Re: [xml-dev] Parser/Parser generator in XSLT 3

On Sat, 23 Jun 2018 at 11:08 am, Andrew Sales <andrew@andrewsales.com> wrote:

Hi Tom, it's an interesting idea, but what is the driver for using XSLT to do this (not against, just curious)?

The SAX API callbacks provide access to DTD information, so tools such as DTDinst[1] and dtd2xml[2] produce an XML document containing that information.

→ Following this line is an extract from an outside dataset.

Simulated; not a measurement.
{"material": "amorphous ZrO₂ on monolayer MoS₂", "family": "amorphous insulators on monolayer channels", "design": {"channel": "MoS2", "host": "Zr", "guest": null, "share": 0.4, "nitrogen": 0}, "what": "one periodic stack of amorphous ZrO₂ and monolayer MoS₂, with two interfaces", "formula": "Mo12Zr37H8O78S24", "method": "A stack is periodic, with one perfect trigonal prismatic sheet of 12 formula units between the two faces of a film of the insulator. The film was melted and quenched alone by the learned potential PET-MAD, with every mass set to 25 u, and four hydrogens on each face, which extra anions balance (two H₂O in an oxide). Restraints kept it within 21 Å, the anions apart, and each hydrogen on an anion near its face. That potential, with D3's dispersion, laid the sheet on the film and set the stack's height. Then r²SCAN+rVV10 relaxed its atoms for up to about eight steps at Γ, and r²SCAN at one other k-point lined up the sheet and the film's middle by the potentials at their atoms. The insulator's edges are medians over 6 cells of the glass alone, which PET-MAD quenched and r²SCAN relaxed. They are from PBE0 with 1/ε∞ of exact exchange, in one snapshot of PET-MAD's zero-point and 300 K vibrations. The sheet is cut from the 2H crystal, as r²SCAN+rVV10 relaxes that. Its edges are the free sheet's in HSE06, each moved as spin–orbit coupling moves r²SCAN's. The code is our DFT code, but for the crystal, the spin–orbit shifts and the glass's ε∞, which are VASP's.", "check_against_measurements": {"summary": "This method failed its check, against 20 barriers for holes by photoemission on MoS₂ and WS₂ of one or more layers. A change of insulator was 1.31 eV off (root mean square), where 0.5 was allowed and predicting no change gives 1.28. The values were 1.0 eV off, and the worst, one each of TiO₂ and ZnO, 2.5 eV. Three changes of channel on silica were 0.95 eV off, against 0.57. Six conduction edges by internal photoemission were from 0.4 eV too low to 1.4 eV too high. These figures are from before hydrogen was tethered to the anions in the melt. The channel's gap, which the barrier for electrons subtracts, is unchecked, as are the density, the permittivity and the bonds.", "properties": {}}, "caveats": ["The barriers rest on the dipoles of the film's faces, which the potential and the assumed amount of hydrogen set, and the standard errors leave that out. The potential feels no long-range field, and nothing keeps a film unpolarised. So a stack's barriers are for the film's middle, between faces whose own can differ by 2 eV. An insulator that is grown on a sheet may meet it quite differently, and its screening of the sheet's gap isn't included.", "A stack has a gap if r²SCAN gives it over 0.3 eV at its one k-point. The others are averaged in, and the mean is unsound if they are the majority.", "By our own rule, a cell is partly crystallised if its cations' strongest Bragg peak is over half a perfect crystal's. Glassy ones have 0.15 to 0.4 of it, and some lie between.", "The hybrid's gaps of these glasses can miss those of real films by about 2 eV either way. Silica's is 9.9 eV against a measured 8.9 (Afanas'ev and Stesmans, 2000).", "The quick quench leaves defects in some films, such as molecules of water, or silicon with under four anions."], "against_photoemission": "In this design's mean, the barrier for holes is 1.17 eV below one group's measured value. In this design's estimate for four sheets, against channels of more than one layer, the barrier for holes is 0.57 eV above one group's measured value. Those two groups' measurements conflict by about 1.7 eV, once the calculated change with thickness is allowed for.", "this_stack": {"electron_barrier_ev": 2.109, "hole_barrier_ev": 1.25, "r2scan_gap_at_one_k_point_ev": 1.712}, "mean_of_all_stacks": {"electron_barrier_ev": 1.768, "hole_barrier_ev": 1.591, "percent_with_a_gap": 100.0}, "partly_crystallised": false, "strongest_bragg_peak_of_the_cations": 0.308, "closest_pair_across_without_hydrogen": {"atoms": "S–O", "angstrom": 3.07}, "hydrogens_on_no_anion": 0, "quench_ps": 14.1, "structure_from_learned_potential": {"lattice_angstrom": [[11.0, 0.0, 0.0], [-5.5, 9.526, 0.0], [0.0, 0.0, 26.677]], "sites_fractional": [["Mo", 0.1639, 0.6494, 0.0536], ["S", 0.8315, 0.318, 0.9944], ["S", 0.8315, 0.3181, 0.1109], ["Mo", 0.3318, 0.9849, 0.053], ["S", 0.9985, 0.6508, 0.9948], ["S", 0.9968, 0.651, 0.111], ["Mo", 0.1649, 0.152, 0.0521], ["S", 0.8312, 0.8177, 0.9943], ["S", 0.8314, 0.8185, 0.1108], ["Mo", 0.3313, 0.4839, 0.0527], ["S", 0.9978, 0.1514, 0.9941], ["S", 0.9984, 0.1514, 0.1106], ["Mo", 0.4996, 0.8175, 0.0535], ["S", 0.1647, 0.4846, 0.9947], ["S", 0.1644, 0.4829, 0.1112], ["Mo", 0.4979, 0.3181, 0.0523], ["S", 0.1654, 0.9846, 0.9943], ["S", 0.165, 0.9864, 0.1107], ["Mo", 0.6648, 0.6508, 0.0527], ["S", 0.3316, 0.3186, 0.994], ["S", 0.3312, 0.3175, 0.1106], ["Mo", 0.8317, 0.9848, 0.0525], ["S", 0.4983, 0.6512, 0.9947], ["S", 0.4984, 0.6501, 0.1113], ["Mo", 0.6655, 0.1516, 0.0526], ["S", 0.3312, 0.8148, 0.9964], ["S", 0.332, 0.8184, 0.1116], ["Mo", 0.8305, 0.4837, 0.0527], ["S", 0.4991, 0.1513, 0.9946], ["S", 0.4987, 0.1524, 0.1107], ["Mo", 0.998, 0.8182, 0.0526], ["S", 0.665, 0.4848, 0.9943], ["S", 0.664, 0.4841, 0.1107], ["Mo", 0.9976, 0.3175, 0.0525], ["S", 0.6645, 0.9841, 0.9947], ["S", 0.6664, 0.9859, 0.1112], ["Zr", 0.0226, 0.8006, 0.4513], ["O", 0.2122, 0.3642, 0.8262], ["O", 0.1763, 0.8078, 0.8233], ["Zr", 0.7692, 0.2224, 0.6921], ["O", 0.2991, 0.0533, 0.3156], ["Zr", 0.2791, 0.204, 0.4523], ["Zr", 0.3828, 0.8015, 0.4919], ["O", 0.2185, 0.5332, 0.6131], ["O", 0.8598, 0.3833, 0.6344], ["O", 0.8792, 0.0422, 0.4374], ["O", 0.1792, 0.0666, 0.6759], ["Zr", 0.126, 0.8919, 0.2899], ["O", 0.1903, 0.7451, 0.7165], ["Zr", 0.0226, 0.6599, 0.7839], ["O", 0.6792, 0.2902, 0.5235], ["O", 0.5839, 0.9441, 0.4503], ["O", 0.2744, 0.1188, 0.8473], ["O", 0.0046, 0.9648, 0.3076], ["O", 0.3558, 0.6798, 0.422], ["O", 0.7992, 0.2609, 0.4423], ["O", 0.4461, 0.1446, 0.4262], ["O", 0.1002, 0.1857, 0.7561], ["Zr", 0.0347, 0.3151, 0.788], ["O", 0.8139, 0.1071, 0.5219], ["O", 0.3485, 0.9656, 0.6701], ["O", 0.0076, 0.8287, 0.7388], ["Zr", 0.7686, 0.5112, 0.6591], ["Zr", 0.2871, 0.4201, 0.3655], ["O", 0.3611, 0.1175, 0.7582], ["O", 0.4381, 0.4401, 0.547], ["O", 0.877, 0.7296, 0.6481], ["O", 0.8217, 0.662, 0.7972], ["O", 0.233, 0.8225, 0.4452], ["Zr", 0.36, 0.9899, 0.8159], ["O", 0.0091, 0.3159, 0.6984], ["O", 0.1524, 0.785, 0.3476], ["O", 0.0574, 0.4466, 0.443], ["O", 0.3612, 0.1893, 0.5169], ["Zr", 0.9879, 0.24, 0.4658], ["O", 0.5085, 0.8757, 0.6307], ["O", 0.5188, 0.3936, 0.8077], ["Zr", 0.4101, 0.1981, 0.6869], ["O", 0.8858, 0.1628, 0.8398], ["O", 0.8159, 0.2276, 0.7639], ["O", 0.5449, 0.6497, 0.6235], ["O", 0.0718, 0.6632, 0.6312], ["O", 0.8105, 0.1096, 0.6321], ["Zr", 0.1094, 0.5363, 0.6878], ["O", 0.6299, 0.0207, 0.7129], ["O", 0.7462, 0.8948, 0.7964], ["O", 0.1244, 0.2233, 0.6131], ["O", 0.1018, 0.516, 0.7664], ["O", 0.5327, 0.7689, 0.5289], ["Zr", 0.4867, 0.5515, 0.6894], ["O", 0.6446, 0.7452, 0.4408], ["Zr", 0.1865, 0.1233, 0.5711], ["Zr", 0.7406, 0.898, 0.4985], ["O", 0.1412, 0.2622, 0.4112], ["Zr", 0.3112, 0.2764, 0.7946], ["O", 0.1804, 0.5112, 0.3438], ["Zr", 0.9102, 0.9575, 0.3721], ["O", 0.9898, 0.6623, 0.5187], ["O", 0.6886, 0.5247, 0.3504], ["O", 0.0826, 0.9156, 0.5877], ["O", 0.3328, 0.6107, 0.7021], ["O", 0.4192, 0.4009, 0.4218], ["O", 0.4934, 0.012, 0.5239], ["Zr", 0.5999, 0.1389, 0.4661], ["Zr", 0.7084, 0.4512, 0.7809], ["O", 0.5407, 0.3984, 0.643], ["O", 0.2626, 0.597, 0.5171], ["O", 0.6099, 0.1764, 0.6127], ["O", 0.7784, 0.8574, 0.5762], ["O", 0.3568, 0.9442, 0.8975], ["O", 0.4961, 0.6123, 0.3527], ["Zr", 0.3999, 0.5864, 0.5681], ["O", 0.7268, 0.904, 0.3457], ["O", 0.8726, 0.9567, 0.6912], ["O", 0.2963, 0.3086, 0.3125], ["O", 0.8974, 0.8399, 0.4992], ["Zr", 0.5402, 0.3409, 0.5672], ["Zr", 0.7977, 0.7926, 0.7495], ["O", 0.9077, 0.5361, 0.7154], ["Zr", 0.156, 0.6207, 0.3969], ["Zr", 0.8871, 0.7461, 0.57], ["O", 0.4621, 0.925, 0.3596], ["O", 0.8736, 0.4741, 0.8173], ["O", 0.1238, 0.1852, 0.5049], ["Zr", 0.4277, 0.9863, 0.5982], ["O", 0.8811, 0.7805, 0.3987], ["O", 0.5659, 0.0941, 0.8354], ["O", 0.6716, 0.5727, 0.7187], ["Zr", 0.7977, 0.2353, 0.576], ["Zr", 0.1167, 0.6008, 0.566], ["O", 0.4464, 0.8792, 0.7793], ["O", 0.1129, 0.8252, 0.222], ["O", 0.9687, 0.6102, 0.4204], ["Zr", 0.0457, 0.1467, 0.6827], ["Zr", 0.678, 0.0361, 0.7943], ["O", 0.2773, 0.8101, 0.5583], ["Zr", 0.8735, 0.4588, 0.4748], ["Zr", 0.1019, 0.8483, 0.6743], ["Zr", 0.6986, 0.8856, 0.643], ["O", 0.6403, 0.307, 0.7114], ["Zr", 0.5509, 0.8188, 0.3855], ["Zr", 0.3228, 0.9746, 0.3796], ["O", 0.607, 0.7657, 0.7091], ["O", 0.712, 0.4979, 0.4654], ["O", 0.3617, 0.3442, 0.7161], ["Zr", 0.4171, 0.8286, 0.7084], ["Zr", 0.6288, 0.5621, 0.4157], ["O", 0.9619, 0.3974, 0.535], ["O", 0.151, 0.0061, 0.4212], ["O", 0.7453, 0.5302, 0.5803], ["O", 0.3732, 0.159, 0.6061], ["H", 0.5516, 0.6097, 0.325], ["H", 0.3084, 0.2271, 0.3086], ["H", 0.7868, 0.5589, 0.3452], ["H", 0.0921, 0.7949, 0.1879], ["H", 0.243, 0.1152, 0.8811], ["H", 0.9159, 0.1126, 0.8611], ["H", 0.421, 0.0137, 0.9211], ["H", 0.2689, 0.8834, 0.9139]]}, "structure_after_r2scan": {"lattice_angstrom": [[11.0, 0.0, 0.0], [-5.5, 9.526, 0.0], [0.0, 0.0, 26.677]], "sites_fractional": [["Mo", 0.166, 0.6265, 0.0538], ["S", 0.8331, 0.2939, 0.9946], ["S", 0.8333, 0.294, 0.1118], ["Mo", 0.333, 0.9604, 0.0535], ["S", 0.9999, 0.627, 0.9948], ["S", 0.9991, 0.6272, 0.1117], ["Mo", 0.1667, 0.1278, 0.0528], ["S", 0.8332, 0.794, 0.9945], ["S", 0.8334, 0.7942, 0.1117], ["Mo", 0.3332, 0.4609, 0.0532], ["S", 0.9996, 0.1276, 0.9944], ["S", 0.0001, 0.1274, 0.1115], ["Mo", 0.5004, 0.7939, 0.0537], ["S", 0.1663, 0.4609, 0.9947], ["S", 0.1664, 0.4599, 0.112], ["Mo", 0.4998, 0.2945, 0.0531], ["S", 0.1666, 0.9606, 0.9945], ["S", 0.1666, 0.9616, 0.1115], ["Mo", 0.6667, 0.6274, 0.0531], ["S", 0.3334, 0.2948, 0.9944], ["S", 0.333, 0.294, 0.1116], ["Mo", 0.8333, 0.9607, 0.0531], ["S", 0.5001, 0.6278, 0.9947], ["S", 0.5001, 0.6269, 0.1119], ["Mo", 0.6672, 0.1273, 0.0534], ["S", 0.3326, 0.7918, 0.9959], ["S", 0.3332, 0.7939, 0.1122], ["Mo", 0.8326, 0.4602, 0.0532], ["S", 0.5007, 0.1276, 0.9952], ["S", 0.5, 0.1277, 0.1118], ["Mo", 0.9998, 0.7943, 0.0531], ["S", 0.6666, 0.4609, 0.9945], ["S", 0.6661, 0.4605, 0.1117], ["Mo", 0.9998, 0.2941, 0.0531], ["S", 0.6663, 0.9604, 0.9947], ["S", 0.6673, 0.9609, 0.1119], ["Zr", 0.0168, 0.8062, 0.4506], ["O", 0.2143, 0.3708, 0.8251], ["O", 0.1813, 0.8159, 0.8226], ["Zr", 0.7685, 0.229, 0.6913], ["O", 0.2885, 0.0516, 0.3135], ["Zr", 0.2774, 0.214, 0.4509], ["Zr", 0.3791, 0.8122, 0.4921], ["O", 0.2152, 0.5503, 0.6148], ["O", 0.8629, 0.3924, 0.6345], ["O", 0.8781, 0.0505, 0.4373], ["O", 0.1824, 0.0784, 0.6741], ["Zr", 0.1148, 0.8874, 0.2898], ["O", 0.1931, 0.7522, 0.7135], ["Zr", 0.0255, 0.6678, 0.7838], ["O", 0.6794, 0.2981, 0.5258], ["O", 0.5793, 0.9565, 0.4504], ["O", 0.2769, 0.1253, 0.8466], ["O", 0.9938, 0.9606, 0.3074], ["O", 0.3526, 0.687, 0.4231], ["O", 0.7934, 0.2677, 0.4438], ["O", 0.4377, 0.1504, 0.4245], ["O", 0.1024, 0.1949, 0.7544], ["Zr", 0.0367, 0.3242, 0.7868], ["O", 0.8165, 0.1155, 0.5225], ["O", 0.3502, 0.9748, 0.67], ["O", 0.0133, 0.8368, 0.7382], ["Zr", 0.7749, 0.5255, 0.6583], ["Zr", 0.287, 0.4297, 0.3651], ["O", 0.3646, 0.1246, 0.7572], ["O", 0.4368, 0.458, 0.5489], ["O", 0.8704, 0.7431, 0.6489], ["O", 0.8265, 0.6691, 0.797], ["O", 0.228, 0.8289, 0.4452], ["Zr", 0.3649, 0.9989, 0.815], ["O", 0.0112, 0.3259, 0.6987], ["O", 0.1413, 0.7885, 0.3492], ["O", 0.0526, 0.4532, 0.4435], ["O", 0.369, 0.2123, 0.5154], ["Zr", 0.9861, 0.247, 0.4664], ["O", 0.5078, 0.877, 0.6311], ["O", 0.5214, 0.399, 0.8068], ["Zr", 0.4143, 0.2073, 0.6861], ["O", 0.8892, 0.1683, 0.8381], ["O", 0.8154, 0.2373, 0.7635], ["O", 0.5475, 0.6577, 0.6244], ["O", 0.0541, 0.6705, 0.6294], ["O", 0.8248, 0.1204, 0.6329], ["Zr", 0.1067, 0.5439, 0.687], ["O", 0.6364, 0.0249, 0.7119], ["O", 0.7513, 0.902, 0.7965], ["O", 0.1345, 0.241, 0.6126], ["O", 0.105, 0.5261, 0.7657], ["O", 0.531, 0.784, 0.53], ["Zr", 0.4903, 0.5589, 0.6901], ["O", 0.6396, 0.7541, 0.4419], ["Zr", 0.1944, 0.1389, 0.571], ["Zr", 0.7385, 0.9065, 0.4991], ["O", 0.1419, 0.2731, 0.4114], ["Zr", 0.3137, 0.2837, 0.7939], ["O", 0.1783, 0.5198, 0.3447], ["Zr", 0.9037, 0.9614, 0.3721], ["O", 0.9884, 0.6717, 0.518], ["O", 0.6821, 0.5285, 0.35], ["O", 0.0852, 0.9305, 0.5871], ["O", 0.336, 0.6164, 0.7024], ["O", 0.4187, 0.4111, 0.4209], ["O", 0.4872, 0.0227, 0.5239], ["Zr", 0.5924, 0.1509, 0.4668], ["Zr", 0.7118, 0.4558, 0.7801], ["O", 0.5465, 0.4083, 0.6421], ["O", 0.2604, 0.6083, 0.518], ["O", 0.6186, 0.1727, 0.6168], ["O", 0.7772, 0.8669, 0.5762], ["O", 0.3615, 0.9411, 0.8955], ["O", 0.4949, 0.6228, 0.353], ["Zr", 0.4003, 0.6054, 0.5704], ["O", 0.7207, 0.9104, 0.3465], ["O", 0.8772, 0.9658, 0.6922], ["O", 0.291, 0.3139, 0.3123], ["O", 0.8925, 0.8448, 0.4989], ["Zr", 0.5435, 0.3619, 0.5655], ["Zr", 0.8021, 0.7994, 0.7495], ["O", 0.9088, 0.5436, 0.7157], ["Zr", 0.1514, 0.6265, 0.3981], ["Zr", 0.89, 0.7599, 0.5704], ["O", 0.452, 0.9276, 0.3589], ["O", 0.8774, 0.4805, 0.8172], ["O", 0.1241, 0.193, 0.5047], ["Zr", 0.4322, 0.9948, 0.599], ["O", 0.8695, 0.7828, 0.3996], ["O", 0.5708, 0.1043, 0.8339], ["O", 0.6754, 0.5788, 0.7192], ["Zr", 0.8018, 0.2425, 0.5769], ["Zr", 0.1117, 0.6109, 0.5659], ["O", 0.4511, 0.8883, 0.7783], ["O", 0.1011, 0.8061, 0.2238], ["O", 0.9616, 0.6147, 0.4206], ["Zr", 0.0458, 0.1576, 0.6811], ["Zr", 0.6829, 0.0437, 0.7933], ["O", 0.2764, 0.8191, 0.5599], ["Zr", 0.8694, 0.4651, 0.4756], ["Zr", 0.1062, 0.8611, 0.6736], ["Zr", 0.7032, 0.8935, 0.6446], ["O", 0.6403, 0.3124, 0.7112], ["Zr", 0.545, 0.828, 0.3864], ["Zr", 0.3153, 0.9805, 0.3787], ["O", 0.611, 0.7724, 0.71], ["O", 0.7022, 0.4984, 0.4659], ["O", 0.3658, 0.3519, 0.7157], ["Zr", 0.4192, 0.833, 0.7077], ["Zr", 0.6299, 0.574, 0.4156], ["O", 0.9623, 0.4063, 0.535], ["O", 0.1439, 0.0117, 0.42], ["O", 0.7485, 0.5436, 0.5794], ["O", 0.383, 0.1698, 0.6042], ["H", 0.5497, 0.6217, 0.3247], ["H", 0.2987, 0.2302, 0.3075], ["H", 0.776, 0.547, 0.344], ["H", 0.0752, 0.7546, 0.193], ["H", 0.2348, 0.1141, 0.879], ["H", 0.9186, 0.1123, 0.8566], ["H", 0.4253, 0.0027, 0.921], ["H", 0.2749, 0.8704, 0.9104]]}, "definitions": "The barrier for holes is the channel's valence edge less the insulator's, and that for electrons is the insulator's conduction edge less the channel's. By our own rule, the glass's valence edge passes over one filled level for every 20 anions, which in oxides usually puts it 0.2 to 0.7 eV under the highest, and with nitrogen can put it further. Its conduction edge passes over up to as many empty levels that are spread over fewer than ten atoms.", "run_times": ["r²SCAN and HSE06 on the channel in our DFT code, 2 runs (3 to 12 atoms): 8 to 30 s each on 16 vCPUs (AMD EPYC, Intel Xeon).", "melt, quench and vibrations of the glass with PET-MAD, 6 runs (99 atoms): 888 to 1,535 s each on 4 vCPUs (AMD EPYC, Intel Xeon).", "r²SCAN relaxation of the glass in our DFT code, 6 runs (99 atoms): 70 to 394 s each on 16 vCPUs (AMD EPYC, Intel Xeon).", "levels of the glass in our DFT code, once with HSE06 and twice with dielectric-dependent PBE0, 6 runs (99 atoms): 195 to 486 s each on 16 vCPUs (AMD EPYC, Intel Xeon).", "melt and quench of the film with PET-MAD, 16 runs (123 atoms): 1,994 to 2,267 s each on 4 vCPUs (AMD EPYC).", "relaxation of the sheet on the film with PET-MAD and D3, 16 runs (159 atoms): 341 to 618 s each on 4 vCPUs (AMD EPYC).", "r²SCAN+rVV10 relaxation of the stack in our DFT code, 16 runs (159 atoms): 67 to 252 s each on 16 vCPUs (AMD EPYC, Intel Xeon)."]}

Entities are resolved by the parser.
Other similar tools may be available.

A transform can then consume such a document if it needs to.

Regards,
Andrew

[1] http://www.thaiopensource.com/dtdinst/
[2] https://github.com/AndrewSales/dtd2xml

On 23 June 2018 at 09:50, yamahito <yamahito@gmail.com> wrote:
Hi Folks,

I find myself in need of an XSLT parser for DTDs for a side project I'm playing with; since my background isn't really in computer science, I lack the formal education on parsers, so I hope someone here can tell me if my thoughts make sense, or point me at some resources to fill in the gaps!
In the short term, I want to write a DTD parser; longer term, I think it would be interesting to make a parser generator.

There is a parser generator out there already that can create XSLT parsers from EBNF grammars (http://www.bottlecaps.de/rex/ by Gunther Rademacher), which seems very good: Jirka Kosek and Steven Pemberton have talked about using it at Balisage and XML London, e.g. to check validity on non-XML fragments using schematron. I think there are two areas for improvement, however:
The XSLT produced is a good example of functional programming; it uses functions that pass a state variable between them, etc. However I wonder if there isn't a lot opportunity to make use of the underlying declarative paradigm of XSLT, particularly with the new data structures and abilities of XSLT 3.
Because of the above, it's harder to extend the parser, e.g. by inclusion in another XSLT. My use case for this is for a DTD parser which resolves entities.
As I understand it, most parsers include/depend upon a lexer, which tokenises the text, and then the parser builds the tokens into a hierarchy. It does this by building a transition table that states, for a given context, which tokens can be validly expected to occur within.

It seems to me that a separate lexer and a transition table approach is trying to replicate functionality that's already in place in XSLT; what problems can people foresee with using modes and template matches rather than a transition table?

Thanks,
Tom